Re: Repeal of section 958(b)(4) and the unintended consequences for Form 1099 reporting for foreign subsidiaries of foreign banks

Dear Messrs. Kautter and Paul:

The Institute of International Bankers (the “IIB”) would like to bring to your attention an unintended consequence resulting from the repeal of Internal Revenue Code section 958(b)(4) (the “Repeal”) by the Tax Cuts and Jobs Act of 2017 (TCJA). As described below, absent guidance from the Internal Revenue Service (IRS) and U.S. Treasury, the Repeal imposes new U.S. tax reporting obligations on foreign subsidiaries of foreign banks, if the bank has a U.S. subsidiary. Congress clearly did not intend that result. We ask that guidance be issued to eliminate the new reporting obligation, in conformity with Congressional intent. In light of the 2017 effective date,1 relief is needed quickly to prevent immediate and severe consequences for many financial institutions doing business in the United States.

The IIB represents internationally headquartered financial institutions from over 35 countries doing business in the United States. The IIB's members consist mostly of foreign banking organizations (“FBOs”) that conduct banking operations in the United States through branches, agencies and bank subsidiaries, and nonbanking operations through subsidiaries such as commercial lending firms, broker-dealers, investment advisers and insurance companies. Our members' U.S. banking assets are over $3.7 trillion, and their U.S. operations fund 25% of all commercial and industrial bank loans made in the United States, contributing to the vitality of U.S. capital markets. Additionally, our members play a key role in the distribution and market making for U.S. government securities, as foreign-owned primary dealers constitute 15 out of the 23 primary dealers in U.S. Treasury securities. Our members also provide services that are critical to connecting foreign customers to the U.S. market, and vice versa.

Executive summary

As described in more detail below, the IIB requests that the IRS issue guidance that controlled foreign corporations (CFCs) created due to the repeal of section 958(b)(4) will not be treated as “U.S. Payors” for purposes of Form 1099 reporting (chapter 61) and backup withholding (section 3406) purposes.
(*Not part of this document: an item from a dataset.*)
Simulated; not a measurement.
{"formula": "Y2Pd2Ge", "space_group": "C2/c", "property": "optical response and colour of a metal", "method": {"name": "r²SCAN", "program": "dft", "known_error": "In our tests on 21 metals, its reflectance near 633 nm missed the measured one by 4 percentage points in the median, but by 19 to 28 in copper, TiN and AuAl₂, and in an earlier test by 38 in VN."}, "notes": ["The spectrum is that of independent particles, without local fields or spin–orbit coupling. The free electrons' damping isn't calculated, but taken as 0.1 eV. The transitions between bands are smeared by 0.1 eV, and their lifetimes, which would smooth peaks and dips, are left out.", "A reflectance is a flat surface's at normal incidence, and the colour is that of its mirror reflection in daylight. They and ε are means over polarisations. The film is free-standing and has that mean ε, and the sunlight is AM1.5G. The sphere is far smaller than the wavelength, and a value for a range is a mean over photon energy.", "The lowest plasmon is taken as the first energy at which ε₁ rises through zero with an ε₂ under 2, or under 5 if that zero is sharp. The strongest peak of energy loss can lie far higher. Over 8 eV ε₁ often grazes zero, so the plasmon can be many eV wide, and another zero could have counted. Its energy hasn't been tested against measurement."], "values": {"unscreened_plasma_energy_of_free_electrons_eV": 1.9, "least_unscreened_plasma_energy_over_polarisations_eV": 1.67, "polarisation_of_plasmon_and_onset": "in the direction in which the crystal conducts best", "lowest_plasmon_eV": 13.43, "interband_onset_eV": null, "reflectance_percent": {"450 nm": 44, "550 nm": 50, "633 nm": 52, "650 nm": 53}, "permittivity_at_633_nm": {"ε1": -0.26, "ε2": 18}, "interband_ε2": {"0.5 eV": 41, "0.75 eV": 43, "1 eV": 34, "1.25 eV": 34, "1.5 eV": 27, "2 eV": 18, "3 eV": 10, "5 eV": 8.3}, "plasmonic_quality_−ε1/ε2_at_633_nm": 0.01, "colour_CIELAB": {"L*": 76, "a*": 0, "b*": 6, "C*": 6}, "sunlight_absorbed_by_an_opaque_piece_percent": 46, "daylight_through_a_10_nm_film_percent": 28, "width_of_hyperbolic_range_eV": 0.0, "absorption_of_a_small_sphere_in_water_um2_per_um3": {"400 to 700 nm": 18, "700 to 1350 nm": 4.9}, "mean_interband_ε2_from_800_to_2500_nm": 36}, "structure": {"cell": {"a": 9.511, "b": 6.022, "c": 7.522, "beta": 109.77}, "sites": [["Y", "8f", 0.1619, 0.1159, 0.1572], ["Pd", "8f", 0.1159, 0.3756, 0.4703], ["Ge", "4e", 0, 0.7158, 0.25]], "relaxed_in": "r²SCAN", "starting_structure": "a calculated one from the Alexandria database"}, "ground_state": {"method": "r²SCAN", "program": "dft", "energy_above_hull_meV_per_atom": 64, "magnetic_order": "none"}, "notes_on_the_results": {"notes": ["The free electrons' plasma energy is 1.90 eV (2.1 at 24° from a, 1.9 along b and 1.7 at 44° from c). The plasmon is given for light polarised in the direction in which the crystal conducts best. That polarisation's ε₁ first rises through zero at 0.25 eV, but with an ε₂ of 83 that is too damped to count as a plasmon. The lowest zero that is sharp, or has little loss, is the plasmon at 13.43 eV.", "For light polarised in the direction in which the crystal conducts best, the ε₂ of the transitions between bands is already over 1 at 0.3 eV, the lowest energy that is looked at, so no onset is given. A clear window, in which it stays under 1 just above the plasmon, is looked for only where the plasmon lies under 5 eV.", "At 633 nm, by axis, ε is −2.9 + 20i at 22° from a, −0.02 + 14i along b and 2.1 + 20i at 42° from c. Depending on the polarisation, the reflectance runs from 48 to 56%, a contrast of 8 points.", "The absorption of a small sphere of it in water has no strong, clear peak between 0.5 and 5 eV, but rises to 59 μm² per μm³ by 5 eV. The sphere's plasmon needs ε₁ near −3.5 and a small ε₂.", "From 1.28 eV to 3.20 eV, ε₁ is negative for one polarisation and positive for another, and that is the widest of several such stretches. But to count as hyperbolic it has to be larger in size than ε₂ in both, and no such range is 0.05 eV wide. Within that stretch it comes nearest at 1.57 eV, where ε is −5.0 + 27i at 33° from c and 5.2 + 27i at 52° from a."]}, "run_times": {"this_property": ["r²SCAN single point with independent-particle optics (10 atoms, 300 k-points, 150-point k-mesh for the optics, 172 bands, k·p interpolation between the k-points): 53 s on 16 vCPUs (AMD EPYC)."]}}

Such relief could be in the form of a Notice, similar to the approach taken by the IRS in Notice 2018-13, 2018-6 I.R.B. 341, for Form 5471 reporting.2

Background

Summary of tax reporting concern

Under pre-TCJA law (and current law), “real” CFCs — meaning, foreign subsidiaries of U.S. companies — are subject to U.S. tax information reporting obligations, for amounts reported on IRS Form 1099, and related backup withholding obligations similar to those of their U.S. affiliates, as so-called “U.S. Payors.”3 Since those CFCs are typically owned by U.S. financial institutions that are independently subject to the same rules, these rules harmonize the tax reporting rules for payments to the U.S. financial institution's customers regardless of whether the financial institution operates outside the United States in branch or subsidiary form.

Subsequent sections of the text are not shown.